One local resident used the public comment portion of the Saugus Union School District’s board meeting Tuesday to share her thoughts about the district’s recent conduct regarding a cease-and-desist letter, citing perceived transparency issues and information suppression.
After thanking the board for serving her children well during their time in the district, parent Brenda Piccirillo said, “I guess I just felt compelled to be here because I am very disturbed over an article that I read in The Signal,” which outlined a union member’s allegations of code of conduct violations by the district’s board president.
After refusing to release the letter prior to the election, officials released a letter that was addressed to Board Clerk Paul De La Cerda and signed by Richa Amar, an attorney for the Saugus Teachers Association, on Wednesday, Nov. 7, the day after SUSD Board President Chris Trunkey apparently won re-election to the board.
According to the cease-and-desist letter written by Amar on behalf of the STA and its members, Trunkey questioned community members in an attempt to find “dirt” and discredit the STA president in retaliation for the STA endorsing his challenger Sharlene Duzick.
“I was disturbed after learning that the cease-and-desist letter was basically suppressed until the day after the election,” Piccirillo said, mentioning that only 200 votes separated Trunkey and Duzick in the Nov. 6 election. Trunkey, with a little more than 51 percent of the vote, appears headed for another term, but there are still an unknown number of provisional and late mail-in ballots to be counted.

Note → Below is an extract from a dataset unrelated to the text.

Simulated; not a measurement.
{"step": "SiClN(CH3)2* → N(CH3)2* + SiCl*", "face": "IrSi(011)", "about": "Part of a network of reactions for the thermal atomic layer deposition of IrSi on itself. The slab was cut from the crystal at rev-vdW-DF2's lattice (a = 5.556, b = 3.295, c = 6.265 Å), and is 7.4 Å thick, with its lowest 50% of atoms held and Si outermost. In rev-vdW-DF2 it had the lowest surface energy, by only 1 to 3%, of 38 endings of 9 low-index faces that aren't polar, each in its smallest cell, at chemical potentials midway between those of the film's equilibria with its two neighbouring solids. In rev-vdW-DF2's tests of this slab with Cl, CO and an adatom, a finer k-mesh than the energies' moved an energy of adsorption by up to 0.03 eV (1.6%), and more held layers by 0.07 eV (4.1%), where the percentages are of those energies' mean size.", "method": "Plane-wave PAW DFT in our DFT code. rev-vdW-DF2 made the structures and vibrations, from starts that learned potentials proposed, and r²SCAN+rVV10, optB88-vdW and RPBE are single points on those structures. optB88-vdW is close kin to rev-vdW-DF2, so their agreement shows little, and RPBE has no dispersion, so it binds large fragments too weakly. A star marks what is adsorbed. Each fragment is alone in its cell on a clean face, where a film that grows is crowded and rough. Energies are electronic, with no zero-point energy unless they say so. The slab is Ir48Si48, with its lowest 48 atoms held, in a cell of 1.57 nm² by 25 Å, with a dipole correction. Its k-mesh is 2×2 shifted for structures and 2×2 shifted for energies, which are extrapolated from a Gaussian smearing of 0.2 eV. Each energy had a search for lower electronic states. rev-vdW-DF2's also tested for a magnet, and the other methods have spin only where it found one. Reactants and products are each at their lowest found, and apart, from runs that aren't among those timed here. Atoms count as bonded within 1.22 times the sum of their covalent radii plus 0.1 Å, and hollows of different stacking aren't told apart.", "search": "The learned potential PET-MAD began 18 scans and 40 guesses with the bonds half made, and refined the lowest, which it also tried at 24 other places. Another learned potential climbed from 32 copies of the lowest tops. DFT tried 3 of the lowest paths, and a lower one may exist. Moves between sites and conformers are taken to be faster than the step. One calculator jumped between all these structures, which is the likely cause of any warning on its trajectory's energy.", "known_errors": ["Against 15 barriers of small molecules on Ru, Rh, Ir and NiAl, derived from measurements (three are those of functionals that match molecular beams, one of them RPBE), the mean absolute error was 0.41 eV (46% of the mean size) in rev-vdW-DF2, 0.50 (55%) in r²SCAN+rVV10, 0.35 (39%) in optB88-vdW and 0.16 (18%) in RPBE. On average rev-vdW-DF2 put the 7 from the gas 0.56 eV (77%) too low, the 5 splittings on the surface 0.29 eV (31%) too low and the 3 recombinations 0.28 eV (22%) too high. In rev-vdW-DF2, 29 differences between them of over 0.2 eV (0.87 on average) were 58% off, and 86% had the right sign. So rev-vdW-DF2 missed our pass mark (0.2 eV and 25%, with differences under 50% off and 85% right in sign). RPBE met it. Trends between faces are barely tested. No measured case had a halogen, a precursor or a large ligand, or was on Mo or a silicide.", "A random 162 steps were searched again on PET-MAD alone, about three times as hard and from another seed. In rev-vdW-DF2 its top was over 0.1 eV lower (about 14% of a typical barrier) in 24, and that much higher in 11. Only 10 of the lower ones were converged saddles that lead to the products, and those were at most 0.5 eV lower.", "As a test of the program alone, VASP made r²SCAN+rVV10 single points on the same structures for 83 steps of smaller fragments without spin. Its barriers differed from our DFT code's by a mean 0.003 eV (0.5% of their mean size), and by at most 0.01."], "outcome": "The top is a saddle that was converged on DFT's forces, with a negative curvature along its mode. DFT relaxations from its two sides gave the structures before and after it.", "top_above_the_reactants_eV": {"rev-vdW-DF2": 0.74, "r²SCAN+rVV10": 0.81, "optB88-vdW": 0.79, "RPBE": 0.6, "range": "0.21 eV, 29% of their mean size (0.07 eV without RPBE)"}, "reaction_energy_eV": {"rev-vdW-DF2": 0.7, "r²SCAN+rVV10": 0.78, "optB88-vdW": 0.71, "RPBE": 0.32, "range": "0.46 eV, 73% of their mean size (0.08 eV without RPBE)", "signs": "agree"}, "rates": {"about": "By transition-state theory, at kT/h over the highest in free energy of the top and the two sides, with no tunnelling, diffusion or count of equivalent paths. Where two fragments meet, a constant is per site, and is to be multiplied by both coverages. The adsorbate's atoms vibrate harmonically on a rigid slab, with imaginary modes and those under 50 cm⁻¹ raised to that, which understates the entropy of what is loosely bound.", "°C": [200, 300, 400], "forward": {"rev-vdW-DF2_zero_point_change_to_the_top_eV": -0.05, "rev-vdW-DF2_prefactor_over_the_top_at_300_°C_per_s": "2.8e+13", "log10_rate_constant_per_s": {"rev-vdW-DF2": [6.0, 7.4, 8.3], "r²SCAN+rVV10": [5.3, 6.8, 7.8], "optB88-vdW": [5.5, 7.0, 8.0], "RPBE": [7.6, 8.6, 9.4], "range": [2.3, 1.8, 1.6], "range_without_RPBE": [0.7, 0.6, 0.5]}}, "backward": {"rev-vdW-DF2_zero_point_change_to_the_top_eV": 0.01, "rev-vdW-DF2_prefactor_over_the_top_at_300_°C_per_s": "5.2e+11", "log10_rate_constant_per_s": {"rev-vdW-DF2": [11.1, 11.2, 11.3], "r²SCAN+rVV10": [11.2, 11.3, 11.4], "optB88-vdW": [10.7, 10.9, 11.0], "RPBE": [8.6, 9.2, 9.5], "range": [2.6, 2.1, 1.9], "range_without_RPBE": [0.5, 0.4, 0.4]}}}, "in_rev-vdW-DF2": {"apart": {"SiClN(CH3)2*": "N to 1 Si; Si to 2 Ir and 1 Si", "N(CH3)2*": "N to 1 Si", "SiCl*": "Si to 3 Ir and 2 Si"}, "along_the_path": {"before": {"eV_against_the_top_on_the_structures_mesh": -0.39, "parting_N5–Si10_Å": 1.92, "bonded": "N to 1 Si; Si to 2 Ir and 1 Si"}, "top": {"eV_against_the_top_on_the_structures_mesh": 0.0, "parting_N5–Si10_Å": 2.68, "bonded": "N to 1 Si; Si to 3 Ir and 2 Si"}, "after": {"eV_against_the_top_on_the_structures_mesh": -0.23, "parting_N5–Si10_Å": 3.67, "bonded": "N to 1 Si; Si to 3 Ir and 2 Si"}}, "at_the_top": {"bonds_to_the_slab_Å": {"N5–Si(s)": [1.78], "Si10–Ir(s)": [2.3, 2.38, 3.0], "Si10–Si(s)": [2.75, 2.82]}, "own_bonds_Å": {"C1–N5": 1.46, "N5–C6": 1.46, "Si10–Cl11": 2.08}, "bader_charge_e": 0.11, "bader_charges_e": {"C1": 0.33, "N5": -1.39, "C6": 0.33, "Si10": 1.49, "Cl11": -0.72}, "work_function_eV": {"clean": 4.95, "with_it": 4.59}, "d_band_centre_of_the_bonded_atoms_when_clean_eV": -2.12, "largest_move_of_a_slab_atom_Å": 0.28, "wavenumbers_cm-1": "143i 58 74 96 112 114 180 195 206 278 290 303 323 529 565 932 1029 1069 1119 1136 1226 1381 1405 1413 1429 1432 1450 2893 2904 2952 2963 2993 3023", "structure_Å": "C1 0.00 0.00 2.87; H2 -0.58 0.16 3.79; H3 1.01 -0.34 3.14; H4 0.09 0.96 2.34; N5 -0.68 -0.98 2.02; C6 -0.89 -2.23 2.76; H7 -1.43 -2.96 2.13; H8 0.07 -2.69 3.06; H9 -1.49 -2.03 3.66; Si10 -2.87 0.17 1.00; Cl11 -3.57 0.32 2.94; Si(s) -0.48 -0.99 0.25; Si(s) -3.55 0.96 -1.62; Ir(s) -2.90 -1.33 -0.75; Ir(s) -1.36 1.25 -0.49; Ir(s) -5.43 -0.19 -0.52"}}, "run_times": ["a search for a fragment's poses with the learned potential PET-MAD (107 atoms): 640 s on 16 vCPUs (AMD EPYC).", "a search for a step's saddles with the learned potential PET-MAD (107 atoms): 517 s on 16 vCPUs (AMD EPYC).", "rev-vdW-DF2 search for a saddle and its ends in our DFT code, with the learned potential PET-MAD choosing the steps, 2 runs (107 atoms): 427 to 830 s each on 16 vCPUs (AMD EPYC).", "rev-vdW-DF2 relaxation of a slab in our DFT code (96 atoms): 55 s on 16 vCPUs (AMD EPYC).", "rev-vdW-DF2 single point on a slab in our DFT code, with a search for lower electronic states, 3 runs (96 to 107 atoms): 29 to 266 s each on 16 vCPUs (AMD EPYC).", "r²SCAN+rVV10 single point on a slab in our DFT code, with a search for lower electronic states, 2 runs (96 to 107 atoms): 116 to 648 s each on 16 vCPUs (AMD EPYC, Intel Xeon).", "optB88-vdW single point on a slab in our DFT code, with a search for lower electronic states, 2 runs (96 to 107 atoms): 31 to 43 s each on 16 vCPUs (AMD EPYC).", "RPBE single point on a slab in our DFT code, with a search for lower electronic states, 2 runs (96 to 107 atoms): 21 to 36 s each on 16 vCPUs (AMD EPYC).", "searches for saddles and their ends with a learned potential, and not DFT (107 atoms): 13 s on one shared H100.", "rev-vdW-DF2 force constants of an adsorbate by finite differences in our DFT code, 2 runs (107 atoms): 569 to 1,134 s each on 16 vCPUs (AMD EPYC, Intel Xeon)."]}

Piccirillo said she tried to get to the bottom of what caused the delay in the letter’s release, to no avail.
“I don’t really know what’s going on,” the parent said, adding that she tried get more information from the district’s public information officer, Lee Morrell, but his explanation was that the board and the district had until Nov. 9, and the letter was released early.
“I don’t know you,” Piccirillo said, referring to Trunkey. “I’ve never met you. I’ve never met the other woman who ran against you. I have no idea what either one of you is like personally (or) professionally,” she added, acknowledging that she had not followed the school board election closely.

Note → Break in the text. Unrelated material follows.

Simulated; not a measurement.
{"formula": "BaSrCu2As4", "space_group": "Amm2", "property": "relaxed structure and formation energy", "method": {"name": "r²SCAN", "program": "dft", "known_error": "On compounds other than oxides and halides in our tests, it missed measured formation enthalpies by 0.06 eV per atom and volumes by 1.6% on average. Its competing phases and elements may have used any of our builds. Put on one zero, their energies agreed within 0.13 meV per atom in nine of ten, but about one magnetic run in fifty ended in another state."}, "notes": ["A learned potential took the relaxation's first steps, and DFT finished it. No distortion of lower symmetry was looked for, except any that an order of spins or orbitals brings, so the crystal may be unstable against one.", "The hull is built from a list of measured and predicted phases of these elements, in the same method. Most of those were relaxed by a learned potential and then loosely by DFT, which in a few left the potential's cell as it was.", "In our tests the cohesive energies of 22 transition metals missed by 0.4 eV per atom on average, and a compound carries its elements' errors in proportion.", "The states at the Fermi level are averaged over about 0.1 eV.", "A label such as Cu1 counts that element's sites, in the structure's order.", "Our list of phases has no other structure of this formula, so none was compared."], "structure": {"cell": {"a": 4.571, "b": 4.572, "c": 16.867}, "sites": [["Ba", "2a", 0, 0, 0], ["Sr", "2b", 0.5, 0, 0.2107], ["Cu", "2a", 0, 0, 0.788], ["Cu", "2b", 0.5, 0, 0.4179], ["As", "2a", 0, 0, 0.3528], ["As", "2a", 0, 0, 0.643], ["As", "2b", 0.5, 0, 0.5711], ["As", "2b", 0.5, 0, 0.8517]], "relaxed_in": "r²SCAN", "before_relaxation": {"source": "a calculated one from the Open Quantum Materials Database", "space_group": "Amm2", "cell": {"a": 4.61, "b": 4.589, "c": 17.061}, "sites": [["Ba", "2a", 0, 0, 0], ["Sr", "2b", 0.5, 0, 0.2107], ["Cu", "2a", 0, 0, 0.7866], ["Cu", "2b", 0.5, 0, 0.42], ["As", "2a", 0, 0, 0.3525], ["As", "2a", 0, 0, 0.6424], ["As", "2b", 0.5, 0, 0.5717], ["As", "2b", 0.5, 0, 0.852]]}}, "values": {"formation_energy_eV_per_atom": -0.721, "energy_above_hull_meV_per_atom": 34, "cohesive_energy_eV_per_atom": 3.61, "band_gap_eV": 0.0, "states_at_fermi_level_per_eV_per_atom": 0.27, "unenhanced_sommerfeld_coefficient_mJ_per_K2_per_mol_of_atoms": 0.64, "density_g_per_cm3": 6.14, "volume_Å3_per_atom": 22.03, "magnetic_order": "none", "dimensions_of_bonding": 3, "is_polar": true, "nearest_neighbours_Å": {"Cu–As": 2.45, "Sr–As": 3.28, "Ba–As": 3.32}, "neighbours": {"Ba": "10 As at 3.32 to 3.45 Å", "Sr": "10 As at 3.28 to 3.43 Å", "Cu1": "5 As (1 at 2.45 and 4 at 2.53 Å) [CuAs₅ square pyramid]", "Cu2": "5 As (4 at 2.54 and 1 at 2.58 Å) [distorted CuAs₅ square pyramid]", "As1 and As4": "4 Cu at 2.53 to 2.54 Å, 2 Sr at 3.30 to 3.31 Å and 2 Ba at 3.38 to 3.39 Å", "As2": "1 Cu at 2.45 Å, 2 As at 2.59 Å, 2 Ba at 3.32 Å and 4 Sr at 3.43 Å", "As3": "1 Cu at 2.58 Å, 2 As at 2.59 Å, 2 Sr at 3.28 Å and 4 Ba at 3.45 Å"}, "shortest_distances_of_other_pairs_Å": {"Sr–Cu": 3.49, "Ba–Cu": 3.52, "Cu–Cu": 3.9}, "lowest_mixture_of_other_formulas": [{"formula": "BaAs3", "space_group": "C2/m", "share_of_atoms": 0.3, "formation_energy_eV_per_atom": -0.78, "structure_is_from": "the Materials Project"}, {"formula": "SrCu2As2", "space_group": "P4/nmm", "share_of_atoms": 0.25, "formation_energy_eV_per_atom": -0.609, "structure_is_by_analogy": true}, {"formula": "Ba2Cu3As4", "space_group": "Ibam", "share_of_atoms": 0.225, "formation_energy_eV_per_atom": -0.692, "structure_is_by_analogy": true}, {"formula": "SrCuAs", "space_group": "P6_3/mmc", "share_of_atoms": 0.225, "formation_energy_eV_per_atom": -0.944, "structure_is_from": "the Materials Project"}], "energy_above_that_mixture_meV_per_atom": 34}, "notes_on_the_results": {"notes": ["Through its 10 As, Ba shares faces with 4 Ba, 2 Sr and 5 Cu, edges with 8 Sr, and corners with 4 Ba and 6 Cu. Through its 10 As, Sr shares faces with 2 Ba, 4 Sr and 5 Cu, edges with 8 Ba, and corners with 4 Sr and 6 Cu. Through its 5 As, Cu1 shares faces with 1 Ba and 4 Sr, edges with 4 Cu, and corners with 6 Ba and 4 Cu (Cu–As–Cu 129 to 130°). Through its 5 As, Cu2 shares faces with 4 Ba and 1 Sr, edges with 4 Cu, and corners with 6 Sr and 4 Cu (Cu–As–Cu 128 to 129°).", "The formation energy is relative to bcc Ba, fcc Sr (ferromagnetic in r²SCAN, unlike the real metal; the moments lower that metal by about 8 meV per Sr atom), fcc Cu and black As (not its usual form).", "No moments survive from a start with parallel spins."]}, "run_times": {"relaxation_and_ground_state": ["The learned potential PET-MAD, first guess at the structure, which DFT may not use (8 atoms): 10 s on 4 vCPUs (AMD EPYC).", "r²SCAN single point, 4 runs (8 atoms): from 14 s (216 k-points, light settings) to 41 s (540 k-points) on 4 vCPUs (AMD EPYC), summing to 97 s.", "r²SCAN relaxation, 2 runs (8 atoms, 5 steps): 12 s (216 k-points) and 23 s (540 k-points) on 16 vCPUs (AMD EPYC).", "r²SCAN single point with band energies (8 atoms, 280 k-points, bands at 220 k-points): 30 s on 16 vCPUs (AMD EPYC).", "Together these used 24 vCPU-minutes."]}}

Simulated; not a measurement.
{"formula": "Zr3Co2Ga4", "space_group": "C2/m", "property": "magnetic ground state among collinear orders", "method": {"name": "r²SCAN", "program": "dft", "known_error": "On metals of V to Ni other than oxides and halides in our tests, it told rightly whether a magnet has a net moment or is an antiferromagnet in 82 of 96, made strong magnets' net moments 14% too large on average, and gave moments to 13 of 22 that have no magnetic order. Its competing phases and elements may have used any of our builds. Put on one zero, their energies agreed within 0.13 meV per atom in nine of ten, but about one magnetic run in fifty ended in another state."}, "notes": ["The moments are spins alone, and a site's is that within a sphere whose radius is about 0.4 of its atom's shortest bond.", "A label such as Zr2 counts that element's sites, in the structure's order.", "r²SCAN puts the magnetic metals Cr, Fe and Co too low in energy beside many of their compounds, so one that has been made can seem unstable, most of all where that element is among its competing phases.", "Plain r²SCAN's moments in the antiferromagnetic metals that we tested were about right where the measured ones are large, but 1 to 2 μB too high where those are about 2 μB or less. Plain r²SCAN also gives moments, small or large, to many metals that have no magnetic order."], "caution": "Some of these results are doubtful; see the notes after them.", "values": {"magnetic_order": "antiferromagnetic", "kind_of_order_is_decided_in_this_method": true, "net_moment_μB_per_formula_unit": 0.0, "site_moments_μB": {"Zr2": [0.04, -0.04], "Co": [1.42, -1.42]}, "list_of_orders": [{"order": "the ground state's order (spins opposed in half of the Co–Co pairs at 3.04 Å, all at 4.86 Å, all at 5.46 Å and none at 5.97 Å)", "energy_meV_per_magnetic_atom": -34}, {"order": "spins opposed in half of the Co–Co pairs at 3.04 Å, none at 4.86 Å, all at 5.46 Å and none at 5.97 Å", "energy_meV_per_magnetic_atom": -32}, {"order": "spins opposed in half of the Co–Co pairs at 3.04 Å, none at 4.86 Å, all at 5.46 Å and all at 5.97 Å", "energy_meV_per_magnetic_atom": -27}, {"order": "spins opposed in half of the Co–Co pairs at 3.04 Å, all at 4.86 Å, none at 5.46 Å and none at 5.97 Å", "energy_meV_per_magnetic_atom": -22}, {"order": "parallel spins", "energy_meV_per_magnetic_atom": 0}, {"order": "spins opposed in all of the Co–Co pairs at 3.04 Å, all at 4.86 Å, none at 5.46 Å and all at 5.97 Å", "energy_meV_per_magnetic_atom": 13.3}]}, "structure": {"cell": {"a": 9.987, "b": 4.1, "c": 7.852, "beta": 110.27}, "sites": [["Zr", "2a", 0, 0, 0], ["Zr", "4i", 0.3593, 0, 0.3174], ["Co", "4i", 0.3174, 0, 0.642], ["Ga", "4i", 0.0795, 0, 0.3952], ["Ga", "4i", 0.2878, 0, 0.9314]], "relaxed_in": "r²SCAN", "starting_structure": "a calculated one from the Alexandria database"}, "ground_state": {"method": "r²SCAN", "program": "dft", "energy_above_hull_meV_per_atom": 35}, "notes_on_the_results": {"notes": ["By their coarse meshes of k-points, the list's energies can be several meV off.", "The crystal lies 35 meV per atom above another structure of this formula, one built by analogy with a form of Tm₃Co₂In₄, in space group P-6.", "Spins are opposed in half of the Co–Co pairs at 2.98 Å and in all at 4.10 Å. The spins form (110) layers 1.4 to 2.4 Å apart, two up and two down.", "This is the lowest state found from 14 collinear starts. The list's distances and energies, per Co, are from rougher runs with fewer k-points, on the structure relaxed from parallel spins. With the two compared states relaxed and with the full k-points, this state lies 40 meV per Co below parallel spins. The list leaves out further states, from −10.2 up."]}}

SUSD has always been a really well-oiled machine, Piccirillo said, “but I feel like there needs to be more transparency, (and) I think that some questions need to be answered, because — from where I’m sitting — it just seems like voter suppression. The information wasn’t released until the day after the election. That, to me, is mind-boggling that that could even be allowed.”
With that being said, Piccirillo said she hopes the district receives her message with the spirit that she intended. “It just seemed very odd, and I feel like those questions need to be answered.”

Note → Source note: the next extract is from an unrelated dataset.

13.32; Si -7.96 0.93 12.60; Si -5.88 2.38 -13.64; Si 7.34 -0.98 -13.68"}, "notes_on_the_results": {"doubts": ["The clean interface is only metastable. In r²SCAN, on the relaxations' mesh, it gains at least 0.79 eV a cell (3% of the work of adhesion) when unlike atoms of the wire change places beside it. A defect's form with antisites may include some of that gain."]}, "run_times": ["relaxations with the learned potential PET-MAD, which propose the guest's sites, 4 runs (96 to 179 atoms): 230 to 1,618 s each on 16 vCPUs (AMD EPYC).", "r²SCAN relaxation, 24 runs (96 to 180 atoms): 79 to 871 s each on 8 vCPUs (AMD EPYC).", "r²SCAN single point, with a search for lower electronic states, in the DFT code, 3 runs (96 to 97 atoms): 501 to 524 s each on 8 vCPUs (AMD EPYC).", "PBEsol stresses of the perfect crystal, for its lattice, in the DFT code (3 atoms): 6 s on 16 vCPUs (AMD EPYC).", "PBEsol single point, with a search for lower electronic states, in the DFT code, 2 runs (96 to 97 atoms): 245 to 288 s each on 8 vCPUs (Intel Xeon).", "RPBE stresses of the perfect crystal, for its lattice, in the DFT code (3 atoms): 6 s on 16 vCPUs (AMD EPYC).", "RPBE single point, with a search for lower electronic states, in the DFT code, 2 runs (96 to 97 atoms): 247 to 368 s each on 8 vCPUs (AMD EPYC, Intel Xeon).", "r²SCAN single point, with a search for lower electronic states, in the DFT code, 4 runs (179 to 180 atoms): 662 to 1,815 s each on 16 vCPUs (AMD EPYC, Intel Xeon).", "r²SCAN single point, with a search for lower electronic states, in the DFT code, 3 runs (180 atoms): 40 to 41 s each on one H200.", "PBEsol single point, with a search for lower electronic states, in the DFT code, 2 runs (179 to 180 atoms): 597 to 629 s each on 16 vCPUs (Intel Xeon, Intel Xeon 6975P-C).", "RPBE single point, with a search for lower electronic states, in the DFT code, 2 runs (179 to 180 atoms): 441 to 558 s each on 16 vCPUs (AMD EPYC, Intel Xeon 6975P-C).", "r²SCAN relaxation, 8 runs (179 to 180 atoms): 708 to 1,516 s each on 16 vCPUs (AMD EPYC, Intel Xeon, Intel Xeon 6975P-C).", "r²SCAN single point, with a search for lower electronic states, in the DFT code (179 atoms): 125 s on one H100.", "r²SCAN single point, with a search for lower electronic states, in the DFT code, 3 runs (180 atoms): 1,480 to 2,156 s each on 32 vCPUs (AMD EPYC, Intel Xeon).", "PBEsol single point, with a search for lower electronic states, in the DFT code, 2 runs (180 atoms): 1,085 to 1,249 s each on 32 vCPUs (Intel Xeon).", "PBEsol single point, with a search for lower electronic states, in the DFT code (179 atoms): 77 s on one H200.", "RPBE single point, with a search for lower electronic states, in the DFT code, 2 runs (180 atoms): 1,276 to 2,495 s each on 32 vCPUs (Intel Xeon).", "RPBE single point, with a search for lower electronic states, in the DFT code (179 atoms): 77 s on one H200."]}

At the conclusion of the public comment portion of the meeting, Superintendent Colleen Hawkins said she understood why some may have concerns.
“In any situation, we follow the process and protocol that we are bound by as a school district. We did that in this particular case,” Hawkins said, adding the district has 10 days to respond to a California Public Records Request Act.
“Anytime serious allegations or serious requests are made, we look at each of those,” the superintendent said. The district consults with legal counsel and follows the appropriate steps.
“It’s not as simple as pressing a button and releasing a letter or not releasing a letter. We have to make sure that all the different pieces are taken care of,” Hawkins said. “Unfortunately, the transparency that you’re looking for when we’re dealing with certain situations, we are unable to do at this particular time.”
Hawkins said the district followed its typical, usual and customary procedures in the release of the letter. However, she has not told The Signal why the letter was released one day after the election, and not before, as requested.
“We are not part of the political process in any way shape or form,” Hawkins said during Tuesday’s meeting. “That’s why there was no comment made prior to the release of the letter and — until now — why there’s been no comment made since the release of the letter.”
“You can understand the optics, though,” Piccirillo replied.
“I can. I can,” Hawkins said. “And, unfortunately, the school district is the vehicle for the public records request. We followed those processes to the letter.”
Trunkey has to date also declined to answer questions about the letter.
Trunkey said in an email upon the release of the letter, “On Friday, Oct. 26, the district received a complaint from CTA. Consistent with district policy and procedure, the district will investigate the allegations and respond appropriately. Pending the outcome of the investigation, the district is not at liberty to comment further.”